The match provided high quality choreography, the Swans ‘won’ by only 4 points, the Eagles were ‘not shamed’, and everyone agreed the quality of umpiring was so good as to be almost imperceptible. These days the umpies are ‘miked’ so you can hear them shout ‘No chance Nathan’ or ‘Let him up, Aaron’. The AFL won’t allow “Three Blind Mice” to be played over the public address system [they banned that in the NHL when I followed ice hockey in Canada] so The Broad Democratic Masses, remained exalted but enthusiastic.

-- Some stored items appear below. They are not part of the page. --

First-principles data

Crystal & Symmetry & Method & Volume [Å³ per atom] & expt. \\
\hline
TlLaSe2 & R-3m & r²SCAN+rVV10 & 31.7 & - \\
cubic Na$_2$TiCl$_6$ & Fm-3m & r²SCAN+rVV10 & 23.9 & - \\
orthorhombic LaRh$_5$Si$_2$ & Immm & PBEsol & 15.7 & - \\
tetragonal AgGaS$_2$ & - & r²SCAN & 21.5 & volume 21.15 Å³/atom (diffraction) \\
Mg2VN3 & Cmc21 & r²SCAN & 12.0 & - \\
cubic K$_2$SnCl$_6$ & Fm-3m & r²SCAN+rVV10 & 26.8 & volume 27.64 Å³/atom (diffraction) \\
vacancy-ordered double perovskite Cs$_2$TiCl$_6$ & - & r²SCAN+rVV10 & 29.0 & volume 29.64 Å³/atom (diffraction) \\
rhombohedral TlLuTe$_2$ & R-3m & r²SCAN+rVV10 & 33.0 & - \\
vacancy-ordered double perovskite Cs$_2$HfBr$_6$ & - & r²SCAN+rVV10 & 34.6 & - \\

If any religion is proof against its own internal threats of fundamentalism, perhaps this Australian sports patriotism ‘sans doctrine’ has the greatest chance. After all it has dogmatism without theology, a liturgical tradition literally rooted in a moving feast, and a vision which is critically refracted through those twin lenses “On the Piss” and “Taking the Piss”. Elder Savants are often lodged in Pubs, safe houses for the prejudices of communities wistfully recalled but which no longer exist.
Such a trope transforms rather too smoothly towards tripe, so the trick is to follow the Deputy Sherif’s orders and ‘quickly move on’.

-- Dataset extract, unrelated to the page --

DFT results

r2SCAN predicts that the O self-interstitial (O(i)) in Ba2NdCu3O6 (P4/mmm) (remark: 4f moments left out) has a binding energy of an extra oxygen atom to the host lattice of 1.16 eV, a volume change on inserting one O atom of 0.3 Å^3, a total magnetic moment of the cell with one extra O atom relative to the pristine cell of 0.00 Bohr magnetons and an unsigned volume change induced by one extra oxygen atom of 0.3 Å^3.
r2SCAN predicts that interstitial O in Ba3SiO5 (I4/mcm) has a binding energy of an extra oxygen atom to the host lattice of 0.20 eV, a volume change on inserting one O atom of 12.9 Å^3 and a total magnetic moment of the cell with one extra O atom relative to the pristine cell of 0.00 Bohr magnetons.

Altogether a satisfying spectacle, collective catharsis was achieved, at the same time the Gnostic secrets of the AFL - income, salary caps, shareholder dividends, were safely guarded by its masonic brotherhood.

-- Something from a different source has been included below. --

When C4H8I4Sn (P-421c) (at 6 GPa) is calculated with HSE06+D3(BJ), the computed VBM–CBM gap is 3.82 eV.
We ran vdW-DF3-opt1 on tetragonal Pb$_4$CdSe$_5$ (No. 139) ((110) plane strained biaxially by +2%, remaining dimensions unchanged) and found that its computed VBM–CBM gap is 0.41 eV.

The hyperbole of finals football has been well marked by Mark Latham’s rhetoric. ALP apparatchiks last week were seen to buy The Diaries and immediately scan the index to see if they rated a bucketing. Julia Gillard alone struggles to survive his florid praise - what a pity Donald Horne did not survive to savour this imbroglio. One of Latham’s coalition sparring partners has been Christopher Pine, [or is that Pyne?] the well spoken Adelaide scion. This week he triumphantly announced that the government had finally lifted its ban on the importation of the French unpasteurised cheese, Roquefort. There is a website, <www.engrish.com> which includes a menu item from somewhere in the orient where this cheese is given the inimitable title of “Roguefart”. This pretty much conveys the acrid flavour of Mark Latham’s Diaries.
The daffodils of today will fade, but the grass should continue greening just long enough to see us through the Spring Racing Carnival, the Melbourne Cup - first Tuesday in November (that’s when the iris bloom in my nature strip garden, a small memorial to that quixotic ‘Appleseed’ gardener, Harry Oxley), and then on to the soporific stupor of summer sauvignon blanc, beachside breezes and sandfilled Christmas lunches. C’mon Aussie, get girt by sea.